Guide aims to help local governments prepare for Iowa's growing wind industry

Wind turbines, part of MidAmerican Energy's Laurel Project, turn in the wind down 325th Street near Laurel on Wednesday, Dec. 6, 2017. (Stephen Mally/The Gazette)
Wind turbines, part of MidAmerican Energy's Laurel Project, turn in the wind down 325th Street near Laurel on Wednesday, Dec. 6, 2017. (Stephen Mally/The Gazette)

With every new wind turbine project inching Iowa closer to generating 40 percent of its power from wind, the number of turbines within the state is rapidly growing.

And as the industry expands, so too does the number of Iowa counties and communities facing unfamiliar regulations required for wind turbine development.

A new guide created by the Center for Rural Affairs aims to help in those cases.

“Wind turbines are multiplying across the U.S. and most are installed in rural areas overlooking crops, cattle, timber and lakes,” Lu Nelsen, policy program associate with the Center for Rural Affairs, said in a Monday news release. “Rural communities have experienced several benefits from the development of wind energy, but the growth of the industry has also presented a challenge in the form of local regulations that may be insufficient or out of date.”

The Wind Energy Ordinances guide, released Monday, includes recommendations for new zoning regulations or ordinances, common application requirements and wind energy industry terms.

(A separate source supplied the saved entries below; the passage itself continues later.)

Simulation summary

r²SCAN+U gives LiNi2MnO4 [Cmmm] a formation energy of -1.68 eV per atom. r2SCAN meta-GGA predicts that ScIr2 [I-42d] has a density of 14.36 g/cm³, a cohesive energy of 6.91 eV/atom and a states at Fermi level of 0.539 per eV per atom. r2SCAN meta-GGA predicts that CaRhHgH [P-6m2] has a volume of 17.0 Å³ per atom. r2SCAN meta-GGA gives Ca3AlN3 [P2_1/c] a static dielectric constant of 17.6.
Calculated properties

Formula; Space group; Case; Functional; Result
mitrofanovite Pt3Te4; -; Au_Pt (next to 6 Te), 1 of 12 replaced; HISS; electronic density of states near the Fermi level (within about 0.4 eV) 0.280 states/eV per atom
In3Al5PAs7; #8; Ge_Al (site 2 of 5), 1 of 15 replaced; r2SCAN meta-GGA; "cell length a 7.132 angstrom; unit cell dimension b 4.119 angstrom; c-axis length 27.03 angstrom; average nearest-neighbor distance at the 4-coordinate dopant site 2.546 angstrom; relative change in volume per atom 0.658 %"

In addition, it also provides common requirements for siting, construction and operations, as well as setback requirements.

The guide is meant to help local entities, which may be unfamiliar with the wind industry, craft the proper local rules for wind turbines or farms.


“Wind ordinances on the city, county and state levels may be hard to understand, whether you are an expert or just becoming familiar with the industry,” Nelsen said in the release. “This guide is useful for people with all levels of wind energy knowledge.”

In February, Iowa’s largest utility MidAmerican Energy announced that the utility’s latest two wind farms have come online.

The 338 megawatts of power in those two farms join the state’s growing portfolio of wind power.

Combined with Alliant Energy, the two utilities expect to bring the state’s wind power total up to nearly 10,000 MW by 2020, compared to less than 1,000 MW in 2006.

Iowa landowners in 2015 received more than $17 million in lease payments from wind farms. That number is expected to double in the coming years, according to the Iowa Environmental Council.

Counties with wind farms — including Pottawattamie, Buena Vista and Carroll — also have seen annual property tax revenue increase by more than $1 million a piece, according to the council.